Regular
posted 28 Aug 2003 in Volume 7 Issue 1
Country focus: Mexico
Simon Lelic talks to Francisco Javier Carrillo, director of the Centre for Knowledge Systems, about the evolution of knowledge management in Mexico.
Currently director of the Centre for Knowledge Systems (CKS) at the Technológico de Monterrey, Francisco Javier Carrillo has worked as a scientist and consultant devoted to knowledge sciences and knowledge management since the late 1970s. The centre itself is at the forefront of KM development in the country. Founded in 1992, the CKS was one of the world’s first R&D centres dedicated to knowledge management. Through a series of educational, consultancy, networking and research-based activities, the centre works to fulfil its mission “to leverage the value-creation capabilities of individuals, organisations and societies through the research, design, implementation and learning of knowledge systems”.
Carrillo is thus ideally placed to monitor the evolution of KM in his home country. The process began, he says, at the beginning of the 1980s, as early as in any other of the pioneering regions of the world. Initially the concepts relating to knowledge management were discussed primarily in academic circles, although between 1989 and 1995 they began to spread. “At the CKS, intense work, both technical and methodological, was carried out, with significant networking and international collaboration,” Carrillo says. This period marked the first major phase of KM development in Mexico, he continues, just as it did in the US, western Europe and Japan.
Between 1996 and 2000, KM research and implementation gathered further momentum, spearheaded again by the CKS. “The generation of a distinctive KM framework and awareness of major developments elsewhere in the world allowed for the articulation
of an extensive and agile graduate KM curriculum,” says Carrillo. “Stronger signals from the international community about the prominence of KM and better prepared local professionals resulted in more extensive interest in KM from both the media and company executives.” It was during this period that larger companies began to invest seriously in knowledge management, and consultancy firms started offering services dedicated to managing knowledge-based content and knowledge flows.

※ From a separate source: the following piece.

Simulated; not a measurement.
{"formula": "La4Cu2N", "space_group": "I4/mmm", "property": "relaxed structure and formation energy", "method": {"name": "r²SCAN", "program": "dft", "known_error": "On alloys and other crystals with few anions or none in our tests, it missed measured formation enthalpies by 0.05 eV per atom and volumes by 1.5% on average. Its competing phases and elements may have used any of our builds. Put on one zero, their energies agreed within 0.13 meV per atom in nine of ten, but about one magnetic run in fifty ended in another state."}, "notes": ["A learned potential took the relaxation's first steps, and DFT finished it. No distortion of lower symmetry was looked for, except any that an order of spins or orbitals brings, so the crystal may be unstable against one.", "The hull is built from a list of measured and predicted phases of these elements, in the same method. Most of those were relaxed by a learned potential and then loosely by DFT, which in a few left the potential's cell as it was.", "In our tests the cohesive energies of 22 transition metals missed by 0.4 eV per atom on average, and a compound carries its elements' errors in proportion.", "The states at the Fermi level are averaged over about 0.1 eV.", "A label such as La1 counts that element's sites, in the structure's order.", "The formation energy is relative to double hcp La, fcc Cu and N₂ molecules."], "values": {"formation_energy_eV_per_atom": -0.479, "energy_above_hull_meV_per_atom": 68, "cohesive_energy_eV_per_atom": 4.52, "band_gap_eV": 0.0, "states_at_fermi_level_per_eV_per_atom": 0.91, "unenhanced_sommerfeld_coefficient_mJ_per_K2_per_mol_of_atoms": 2.14, "density_g_per_cm3": 6.31, "volume_Å3_per_atom": 26.18, "magnetic_order": "none", "dimensions_of_bonding": 3, "is_polar": false, "nearest_neighbours_Å": {"La–N": 2.55, "La–Cu": 2.81}, "neighbours": {"La1": "2 N at 2.55 Å (180° apart), 4 Cu at 3.04 Å and 8 La (4 at 3.60 and 4 at 3.63 Å)", "La2": "1 N at 2.59 Å, 1 Cu at 2.81 Å (N–La–Cu 180°) and 4 La at 3.63 Å", "Cu": "5 La (1 at 2.81 and 4 at 3.04 Å)", "N": "6 La (4 at 2.55 and 2 at 2.59 Å) [NLa₆ octahedron]"}, "shortest_distances_of_other_pairs_Å": {"Cu–Cu": 3.32}, "lowest_mixture_of_other_formulas": [{"formula": "La3CuN", "space_group": "Pnma", "share_of_atoms": 0.714, "formation_energy_eV_per_atom": -0.701, "structure_is_by_analogy": true}, {"formula": "LaCu", "space_group": "Pnma", "share_of_atoms": 0.286, "formation_energy_eV_per_atom": -0.162, "structure_is_from": "the Materials Project"}], "energy_above_that_mixture_meV_per_atom": 68}, "structure": {"cell": {"a": 5.092, "c": 14.132}, "sites": [["La", "4c", 0, 0.5, 0], ["La", "4e", 0, 0, 0.1836], ["Cu", "4e", 0, 0, 0.3825], ["N", "2a", 0, 0, 0]], "relaxed_in": "r²SCAN", "before_relaxation": {"source": "a calculated one from the Alexandria database", "space_group": "I4/mmm", "cell": {"a": 5.083, "c": 14.23}, "sites": [["La", "4c", 0, 0.5, 0], ["La", "4e", 0, 0, 0.1814], ["Cu", "4e", 0, 0, 0.3804], ["N", "2a", 0, 0, 0]]}}, "notes_on_the_results": {"notes": ["Another structure of this formula, one from Alexandria in space group C2/m, lies 34 meV per atom below the crystal. That structure has a formation energy of −0.513 eV per atom and 25.0 Å³ per atom, and is listed with 7 atoms in its primitive cell. On its own mesh of k-points, that structure's gap is zero in r²SCAN (a full calculation may find another magnetic order).", "No lower state came from starting with parallel or opposed spins."]}, "run_times": {"relaxation_and_ground_state": ["The learned potential PET-MAD, first guess at the structure, which DFT may not use (7 atoms): 11 s on 4 vCPUs (Intel Xeon).", "r²SCAN single point, 17 runs: from 11 s (7 atoms, 200 k-points, light settings) to 63 s (14 atoms, 100 k-points, spin-polarised, light settings) on 4 vCPUs (Intel Xeon), summing to 9.2 min.", "r²SCAN single point, 2 runs (14 atoms, 128 k-points, spin-polarised, light settings): 23 to 43 s each on 16 vCPUs (Intel Xeon).", "r²SCAN relaxation (7 atoms, 243 k-points, 6 steps): 21 s on 4 vCPUs (Intel Xeon).", "r²SCAN single point with band energies (7 atoms, 243 k-points, bands at 128 k-points): 30 s on 4 vCPUs (Intel Xeon).", "Together these used 59 vCPU-minutes."]}}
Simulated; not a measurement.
{"formula": "Rb3Tl2AgCl6", "space_group": "C2/m", "property": "refractive index and optical absorption", "method": {"name": "r²SCAN+rVV10 by independent particles, moved to HSE06's gap, without excitons, local fields, phonons or spin–orbit coupling", "program": "dft", "known_error": "In our tests on 54 crystals with direct gaps over 1.2 eV, it missed the refractive index measured below the gap by 3% on average, while Abbe numbers were about a quarter too high, and absorption near the edge was often only half the measured."}, "notes": ["If p, d or f levels of Tl form a band edge, spin–orbit coupling mixes them, which can brighten a weak or forbidden transition, though not one that parity forbids, and can shrink the spread between polarisations.", "The onsets share the error of HSE06's gap. In our tests on ten halides of Tl or Pb, HSE06 without spin–orbit coupling missed the measured gap by 0.3 eV on average, either way.", "In our tests on five halides of Tl or Pb, HSE06's gap with the coupling was 0.4 to 1.0 eV narrower than the measured one.", "Coordinates of k are in the reciprocal axes of the conventional cell.", "The remaining notes are on the crystal's structure and ground state.", "r²SCAN+rVV10 puts Cu's and Ag's filled d levels too high, so such a compound's gap is typically 1 to 2 eV too narrow, and can close.", "With spin–orbit coupling a gap in r²SCAN+rVV10 is usually too narrow, so it needn't be nearer the real one than the gap without."], "caution": "Some of these results are doubtful; see the notes after them.", "structure": {"cell": {"a": 7.821, "b": 13.489, "c": 7.54, "beta": 110.35}, "sites": [["Rb", "2a", 0, 0, 0], ["Rb", "4g", 0, 0.3251, 0], ["Tl", "4h", 0, 0.1635, 0.5], ["Ag", "2d", 0, 0.5, 0.5], ["Cl", "4i", 0.2733, 0, 0.7336], ["Cl", "8j", 0.2738, 0.1526, 0.2756]], "relaxed_in": "r²SCAN+rVV10", "starting_structure": "a calculated one from the Alexandria database"}, "values": {"refractive_index_at_long_wavelengths": 1.79, "electronic_permittivity": 3.21, "refractive_index_at_589_nm": 1.83, "refractive_index_at_589_nm_by_polarisation": {"nearly perpendicular to the ab plane": 1.81, "at 3° from a": 1.84, "along b": 1.84}, "birefringence_at_long_wavelengths": 0.026, "birefringence_at_589_nm": 0.029, "abbe_number": 28, "onset_of_direct_absorption_at_1_per_μm_eV": 4.59, "onset_above_band_gap_eV": 0.08, "onset_of_direct_absorption_at_10_per_μm_eV": 5.2, "direct_absorption_at_589_nm_per_μm": 0, "efficiency_of_an_ideal_solar_cell_0.5_μm_thick_by_direct_absorption_percent": 0.0}, "ground_state": {"method": "r²SCAN+rVV10", "program": "dft", "energy_above_hull_meV_per_atom": 53, "magnetic_order": "none"}, "notes_on_the_results": {"notes": ["Every transition is moved up by 0.76 eV, which makes the least direct gap 4.53 eV, as in HSE06. The band gap in HSE06 is 4.50 eV, and without phonons nothing is absorbed between the two.", "The transition across r²SCAN+rVV10's least direct gap, at the zone-boundary point k = (0, 0, 0.5), is weak: its Kane energy 2|p|²/m is 0.91 eV, as a mean over polarisations. That is summed over the 2 transitions within about 0.03 eV of the lowest. The first transition at that point whose mean Kane energy is 1 eV or more lies 1.39 eV higher.", "Some polarisation reaches 1 per μm at 4.55 eV, and at 4.66 eV all of them do, a spread of 0.10 eV. The first polarisation lies along b and the last nearly perpendicular to the ab plane, 90° apart.", "Up to 12 eV, the mean ε₂, smoothed by 0.1 eV, has peaks of 2.1 at 5.5 eV, 4.5 at 6.9 eV, 4.5 at 7.5 eV and 3.5 at 8.2 eV.", "Spin–orbit coupling, which is left out, narrows the least direct gap by 0.17 eV, and may move the onsets by as much.", "The remaining notes are on the crystal's structure and ground state.", "The crystal's relaxation moved far from the starting structure."]}, "run_times": {"this_property": ["HSE06 single point with band energies (12 atoms, 20 k-points, bands at 4 k-points): 16 s on 16 vCPUs (Intel Xeon).", "r²SCAN+rVV10 single point with independent-particle optics (12 atoms, 60 k-points, 123 bands, k·p interpolation between the k-points): 72 s on 4 vCPUs (Intel Xeon).", "r²SCAN+rVV10 single point with independent-particle optics (12 atoms, 60 k-points, 1 k-point for the optics, 32 empty bands): 40 s on 4 vCPUs (Intel Xeon).", "Together these used 12 vCPU-minutes."]}}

More recently, companies in Mexico, as elsewhere, have started to define themselves as knowledge-based organisations. Consultancy services in all aspects of KM are now readily available, and the technical and human capabilities that relate to knowledge management are well advanced. At the same time, training and education in KM and levels of international collaboration have progressed rapidly. By 2002, Mexico had grown to become the world’s ninth largest economy, and its knowledge-management community seems to have developed in step.
As Carrillo points out, however, take-up is by no means universal, and recent events have served to undermine the steady progress made over the past decade or so. In particular, the economic slowdown in the US has taken its toll on the Mexican economy, which has grown dependent on demand from its northern neighbour for manufacturing exports. As such, internal investment has taken a hit. A study conducted by the Consortium for Knowledge Management (CKM) in 2001 found that 56 per cent of respondents were considering implementing a KM programme in the short to medium term, but as Carrillo says, only a fraction of these have now done so.
Those that have made the investment tend, unsurprisingly, to be larger corporations; smaller businesses seem reluctant to commit the time or resources to what is still perceived by many to be a non-essential business activity. Knowledge management has also had its biggest impact in the manufacturing sector. Of the 70-odd KM consultancy projects undertaken by the CKS between 1992-2003, almost 50 per cent have been for manufacturing companies. The rest have been fairly evenly divided between hi-tech, education, governmental, financial and retail organisations, which at least demonstrates that KM has made inroads across the board.
And as soon as the downturn ends, says Carrillo, this process will continue. “Once the global investment climate – which is largely determined these days by the pace of recovery in the US – gets back to normal, the KM industry in Mexico is bound to take off. With a growing number of professionals trained in KM and increasing pressures from globalisation, more executives will be willing to invest in KM initiatives as a strategic leverage on their company’s performance.” To back up his claim, Carrillo points again to the 2001 CKM survey, which found that 91 per cent of the executives that took part considered KM to be a priority for any world-class organisation competing in the global market. The real test, of course, will be how many are willing to put their faith in a management discipline that deals with so many intangibles when shareholders are crying out for hard results.